Tonight begins the 29th Day of the Omer (May 11-12, 2006), which is four weeks and one day of the omer. May that part of me that is broken in Hesed in Hod begin to heal on this day.
The above Torah text is used, in part, in the holiday liturgy. The version in the holiday liturgy, however, stops before getting to the part about how bad behavior is destined to travel through the generations. It can come as quite a shock during the yearly Torah reading cycle to be reminded that God is not all love. And it seems that it defies the basic principles of fairness that children should suffer for their parents' bad behaviors.
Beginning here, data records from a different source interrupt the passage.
[HSE06 hybrid DFT] ordered GaP0.75Sb0.25 (No. 160), neutral Ga-on-P antisite defect (Ga_P) (site 2 of 3), calculated in a cell of 32 atoms (remark: doubtful: the moment doesn't fit the electron count, so bands are partly filled on this k-mesh): calculated largest gap near E_F = 0.343 eV, calculated electronic gap between occupied and empty levels = 0.000 eV, M_tot per cell = 0.504 μB, largest atomic spin magnetic moment = 0.066 μB
[r2SCAN+rVV10] GeBi4Te7 (P-3m1): calculated largest gap near E_F = 0.730 eV, calculated electronic gap between occupied and empty levels = 0.730 eV [measured: band gap 0.21 eV (electrical resistivity)]
[HISS] TiSn4Se10 (No. 164), neutral missing Se atom (v_Se) (site 5 of 5), calculated in a cell of 45 atoms: calculated largest gap near E_F = 0.995 eV, calculated electronic gap between occupied and empty levels = 0.995 eV
[DFT (PBEsol)] MgTlF3 (Pm-3m), Zn substituting for Tl, 1 in 8: calculated largest gap near E_F = 2.029 eV, calculated electronic gap between occupied and empty levels = 0.658 eV
[DD-r2SCANH] VS2N3Br2 (No. 2), neutral missing Br atom (Va_Br) (1-fold site), calculated in a cell of 32 atoms (remark: doubtful: the cells may be in different spin or electronic states, so their differences needn't come from the stated change): calculated largest gap near E_F = 1.876 eV, calculated electronic gap between occupied and empty levels = 1.876 eV
[DFT-LDA] MgZnSiO4 (No. 12): calculated largest gap near E_F = 3.347 eV, calculated electronic gap between occupied and empty levels = 3.347 eV
[HSE06 hybrid DFT] CdHg2ZnTe4 (P-42m): calculated largest gap near E_F = 0.860 eV, calculated electronic gap between occupied and empty levels = 0.860 eV
[HSE06 hybrid DFT] ordered Ga0.2Al0.8P0.8As0.2 (No. 82), Si atom occupying a P lattice site (Si_P), 1 out of 16: calculated largest gap near E_F = 1.934 eV, calculated electronic gap between occupied and empty levels = 0.000 eV
[HSE06+SOC] magnesium peroxide (MgO2) (No. 205), Re atom occupying a Mg lattice site (Re_Mg), 1 out of 8 (remark: doubtful: the cells may be in different spin or electronic states, so their differences needn't come from the stated change): calculated largest gap near E_F = 1.140 eV [measured: MgO2 (Pa-3): optical gap 4.41 eV (nanostructure, UV-Vis absorption)]
[r2SCAN meta-GGA] RbCa2Cl5 (Immm): calculated largest gap near E_F = 5.361 eV, calculated electronic gap between occupied and empty levels = 5.361 eV
[optPBE-vdW] NaAgF2 (No. 166), Mg atom occupying a Na lattice site (Mg_Na), 1 out of 7: calculated largest gap near E_F = 1.806 eV, calculated electronic gap between occupied and empty levels = 0.000 eV
[rSCAN] LiHfPtAl (F-43m), neutral Pt vacancy, 32-atom cell: calculated largest gap near E_F = 0.806 eV, calculated electronic gap between occupied and empty levels = 0.806 eV
[r2SCAN0] ordered Sc0.5Ga0.5N (No. 8): calculated largest gap near E_F = 4.006 eV, calculated electronic gap between occupied and empty levels = 4.006 eV
[HSE06+D3(BJ)] 3R-molybdenum(IV) sulfide, Si atom occupying a Mo lattice site (Si_Mo), 1 out of 12: calculated largest gap near E_F = 0.608 eV, calculated electronic gap between occupied and empty levels = 0.132 eV, M_tot per cell = 2 μB, largest atomic spin magnetic moment = 0.397 μB
[HSE06 hybrid DFT] M-yttrium tantalate, Pd atom occupying an Y lattice site (Pd_Y), 1 out of 4: calculated largest gap near E_F = 2.244 eV, calculated electronic gap between occupied and empty levels = 2.244 eV, M_tot per cell = 1 μB, largest atomic spin magnetic moment = 0.652 μB [measured: undoped YTaO4 (C2/c): optical gap 5.0 eV (single crystal, absorption edge from Tauc plots of polarized transmittance)]
[HSE06 hybrid DFT] TiSi3C4 (No. 38), vanadium atom occupying a Ti lattice site, 1 out of 6 (remark: doubtful): calculated largest gap near E_F = 1.364 eV
[evGW0@r2SCAN] SrLa2RuO6 (R-3) (remark: doubtful): calculated largest gap near E_F = 1.846 eV
[evGW0@r2SCAN] Cu2HgSiS4 (Pmn21), Cr substituting for Si, 1 in 4: calculated largest gap near E_F = 0.948 eV, calculated electronic gap between occupied and empty levels = 0.948 eV
[HSE06 hybrid DFT] alpha-silver gallium oxide: calculated largest gap near E_F = 2.042 eV, calculated electronic gap between occupied and empty levels = 2.042 eV [measured: band gap 2.38 eV (α, delafossite)]
[r2SCAN meta-GGA] K2P2O5F2 (No. 15), Na atom occupying a K lattice site (Na_K), 1 out of 8 (remark: doubtful: the cell isn't fully relaxed): calculated largest gap near E_F = 5.920 eV, calculated electronic gap between occupied and empty levels = 5.920 eV
[HSEsol] Pt3PdSe8, neutral Pt-on-Pd antisite defect (Pt_Pd) in a sheet, calculated in a cell of 48 atoms: calculated largest gap near E_F = 1.418 eV, calculated electronic gap between occupied and empty levels = 1.418 eV
[PBE0] Ba3Y4O9 (No. 146), La atom occupying an Y lattice site (La_Y) (site 2 of 4), 1 out of 8: calculated largest gap near E_F = 5.482 eV, calculated electronic gap between occupied and empty levels = 5.482 eV [measured: undoped Ba3Y4O9 (R3): band gap 5.59 eV (powder, diffuse reflectance)]
[HSE06 hybrid DFT] Zn3N2 (Ia-3), Se substituting for N (site 1 of 2), 1 in 16: calculated largest gap near E_F = 0.700 eV, calculated electronic gap between occupied and empty levels = 0.000 eV [measured: Zn3N2 (cubic, Ia-3): band gap 1.23 eV (film)]
[r2SCAN meta-GGA] Rb2KMnF6 (I4/m), neutral Rb vacancy, 30-atom cell: calculated largest gap near E_F = 1.719 eV, calculated electronic gap between occupied and empty levels = 0.000 eV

Calculated properties

We ran HSE06 on MgSnSb2 (space group I-42d) and found that its volumetric mass density is 4.632 g/cm³, its mean distance to the closest neighbouring atom is 2.822 Å, its length of lattice vector a is 6.559 Å, its cell length c is 12.88 Å and its average distance d_avg from Mg to the 4 nearest atoms is 2.825 Å.
When GaNiAu₂ (space group #139) is calculated with SevenNet-l3i5 (machine-learned potential) (remark: doubtful: it relaxed to a cell whose proportions differ from the given one's by over 8%), the bulk modulus K is 134 GPa.
When Ag₆Cu₄ScZr (space group #25) (SL with (m, n) = (1, 1)) is calculated with r2SCAN, the volumetric mass density is 8.868 g/cm³, the mean distance to the closest neighbouring atom is 2.669 Å, the length of lattice vector a is 5.046 Å, the b-axis length is 5.362 Å, the cell length c is 7.181 Å and the average distance d_avg from Sc to the 16 nearest atoms is 3.066 Å.
We ran OFR2 on Nb₃Sb (space group #223) and found that its E_f is -0.3 eV per atom.
When Fe₄Mn₂SiGe (space group #123) (SL with (m, n) = (1, 1)) is calculated with AM05, the net spin moment is 1.4 μ_B/atom.
We ran WC on AlCo₄Mn₂Ge (space group #123) (SL with (m, n) = (1, 1)) and found that its net spin moment is 1.1 μ_B/atom.
When NiFeZrHf (space group #38) is calculated with HISS, the theoretical band gap is 0.0 eV.
When TiMnCo4Sn2 (space group P4/mmm) (1 + 1 superlattice) is calculated with r2SCAN, the mean atomic volume is 14 Å^3/atom.
We ran HSE06+BSE on NbTaK₂O₆ (space group #160) (SL with (m, n) = (1, 1)) and found that its median ħω of optical transitions is 6.449 eV.
We ran SevenNet-0 (machine-learned potential) on Zr₄C₃S (space group #65) and found that its Debye temperature from elastic wave velocities is 598.4 K.
We ran PBEsol on Ti2CrCo (space group P4/mmm) and found that its length of lattice vector a is 2.953 Å, its cell length c is 5.940 Å, its volumetric mass density is 6.625 g/cm³, its mean distance to the closest neighbouring atom is 2.561 Å and its average distance d_avg from Cr to the 8 nearest atoms is 2.559 Å.
We ran PBEsol on ErGdB₃C₂ (space group #47) (SL with (m, n) = (2, 2)) and found that its average distance d_avg from Er to the 10 nearest atoms is 2.628 Å.
We ran PET-OMat-S (machine-learned potential) on LaAg2Al2 (space group I4/mmm) and found that its elastic constant C44 is 31.98 GPa, its Poisson's ratio (Voigt–Reuss–Hill average) is 0.343, its polycrystalline P-wave velocity is 4.179 km s⁻¹, its v_t (polycrystal) is 2.045 km s⁻¹ and its Debye temperature from elastic wave velocities is 245.0 K.
We ran HSE06 on Rb4CuAgP2 (space group C2/m) (1 + 1 superlattice) and found that its E_f is -0.3 eV per atom.
We ran vdW-DF3-opt1 on BiSc₃SbTe (space group #13) (SL with (m, n) = (2, 2)) (remark: doubtful: it includes the strain energy of another functional's geometry) and found that its E_f is -1.0 eV per atom.
When GeSeS (space group Pmmn) (4 + 4 superlattice) is calculated with r2SCAN (remark: doubtful), the hole conductivity effective mass (directional harmonic mean) is 0.768 mₑ.
When a free-standing 2D crystal of In₂SeS (2L, θ = 180°, S atop Se) is calculated with r2SCAN+D3(BJ), the length of lattice vector a is 3.936 Å, the mean distance to the closest neighbouring atom is 2.583 Å, the thickness t measured between outermost atomic centres is 14.29 Å and the distance between the centres of the two layers is 9.050 Å.
We ran r2SCANh on ceria (CeO2) (space group Fm-3m) and found that its theoretical band gap is 3.1 eV. In the lab, CeO2 (Fm-3m) shows a band gap of 3.2 eV (approximate value).
We ran r2SCAN on CrCu₂SbTe₄ (space group #166) (SL with (m, n) = (2, 2)) and found that its E_f is 0.0 eV per atom.
We ran r2SCAN on calcium peroxide (space group #139) (remark: doubtful: two programs disagree under PBEsol) and found that its E_f is -2.1 eV per atom. As measured, it has a formation enthalpy of -157.5 kcal/mol.
We ran HSE06 on FeWTa₂ (space group #123) (remark: doubtful: it includes the strain energy of another functional's geometry) and found that its E_f is 0.0 eV per atom.
When Ga₂WNb₂Ta (space group #99) (SL with (m, n) = (1, 1)) is calculated with OFR2, the DOS within ~0.4 eV of E_F is 0.661 states/eV per atom.
When IrCoW₂ (space group #51) (SL with (m, n) = (2, 2)) is calculated with OFR2, the DOS within ~0.4 eV of E_F is 0.791 states/eV per atom.
When Ag₂Pd₂Rh₂ZrHf (space group #47) (SL with (m, n) = (2, 2)) is calculated with r2SCAN, the average distance d_avg from Hf to the 12 nearest atoms is 2.840 Å.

But Rashi always comforts me with his simple mathematical approach. "Okay, so we're stuck with some of the stuff of our parents and recent ancestors. But keep things in perspective: our inheritance of committed love beats our inheretance of bad traits by 500 to 1!
Love in the echo. Love in the splendor. The echo may be that which is not changeable in us. This echo is at times a source of frustration. It is, however, also part of what makes us unique. Change and growth are not so much about destroying troublesome echoes, but rather "playing" with them in new ways that bring joy and self-understanding. And when we are irritated by our old habits, Hesed in Hod teaches us to have compassion for ourselves and others.
On this day of Hesed in Hod it is time to witness the beauty and the grandeur of our core being, knowing that the stuff we carry from recent generations pales in comparison to the love and the divine spark that has been flowing for thousands of years.